Friday, July 12, 2013

Angels in Islam

Nature and role of Allah's faithful servants

The fundamental articles of faith in Islam are to believe in Allah, His prophets, His revealed books, the angels, the afterlife, and destiny/divine decree. Faith in the unseen world created by Allah is thus a required element of faith in Islam. Among the creatures of the unseen are angels, which are mentioned in the Quran as faithful servants of Allah.

Nature of Angels

In Islam, it is believed that angels have been created out of light, before the creation of humans from clay/earth. They are naturally obedient creatures, worshipping Allah and carrying out His commands. Angels have no free choice, so it is simply not in their nature to disobey. The Quran says, "They do not disobey Allah's commands that they receive; they do precisely what they are commanded" (Quran 66:6). Angels are genderless and do not require sleep, food, or drink.

Role of Angels

In Arabic, angels are called mala'ika, which means "to assist and help." The Quran describes that angels have been created to worship Allah and carry out His commands: "Everything in the heavens and every creature on the earth prostrates to Allah, as do the angels. They are not puffed up with pride. They fear their Lord above them and do everything they are ordered to do" (Quran 16:49-50). Angels are involved in carrying out duties in both the unseen and physical worlds.

Angels Mentioned by Name

Several angels are mentioned by name in the Quran, with a description of their responsibilities:
  • Jibreel (Gabriel) - in charge of communicating Allah's words to His prophets
  • Israfeel (Raphael) - in charge of blowing the trumpet to mark the Day of Judgment
  • Mikail (Michael) - in charge of rainfall and sustenance
  • Munkar and Nakeer - after death, these angels will question souls in the grave about their faith and deeds
  • Malak Am-Maut (Angel of Death) - in charge of taking possession of souls after death
  • Malik - guardian of hell
  • Ridwan - guardian of heaven
Other angels are mentioned, but not specifically by name.
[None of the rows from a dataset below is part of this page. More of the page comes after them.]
First-principles data

formula, space group, theory, volume [Å³ per atom]
Co₈Ir₂Pd₉Sn, P4/mmm, DFT-r2SCAN, 13.7
SrFe6Sb, P-1, DFT-r2SCAN, 17.9
InNbScTc, F4̄3m, DFT-r2SCAN, 18.3
CoFe₃Lu₂Si₄, C222, DFT-r2SCAN, 14.6
PdSb₃V₃, P1̄, r²SCAN+rVV10, 19.1
Ga₂N₃Sc, Imm2, DFT-r2SCAN, 12.0
Cu₃Ga₂Sb₃, P1, r²SCAN+rVV10, 22.2
AuF₃Sn, P1̄, r²SCAN+rVV10, 15.0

DFT results

baddeleyite (ZrO2), defect pair of a vacancy on the oxygen sublattice and substitutional fluorine on the oxygen site (V_O–F_O), charge 0, spin 1/2, on the O site with 4 Zr at a mean 2.21 Å and the O site with 3 Zr at a mean 2.09 Å, about C1 symmetry, nucleus: Zr with 6 O at 2.06 to 2.26 Å, 3.34 Å from the atom with the most spin; r2SCAN on HSE06 geometries (remark: hardly checked against measurements for such a metal; much of the isotropic part may be the PAW potential's error; the isotropic part is numerically unsure by about 3 MHz; the orbital term is left out, and may be large; the isotropic part lacks core polarization; in a test radical the isotropic part was over 25% off the all-electron value); isotropic ⁹¹Zr HFCC -14.5 MHz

There are angels who carry Allah's throne, angels who act as guardians and protectors of believers, and angels who record a person's good and bad deeds, among other tasks.

Angels in Human Form

As unseen creatures made from light, angels have no specific bodily shape but can rather take on a variety of forms. The Quran does mention that angels have wings (Quran 35:1), but Muslims don't speculate on what exactly they look like. Muslims find it blasphemous, for example, to engage in making images of angels as cherubs sitting in clouds. It is believed that angels can take the form of human beings when required to communicate with the human world. For example, the Angel Jibreel appeared in human form to Mary the mother of Jesus, and to the Prophet Muhamaad when questioning him about his faith and message.

"Fallen" Angels?

In Islam, there is no concept of "fallen" angels, as it is in the nature of angels to be faithful servants of Allah. They have no free choice to disobey. Unseen beings who do have free choice, and who are often confused with "fallen" angels, are called jinn (demons). The most famous of the jinn is Iblis, who is also known as Shaytan (Satan). Muslims believe that Satan is a disobedient jinn, not a "fallen" angel.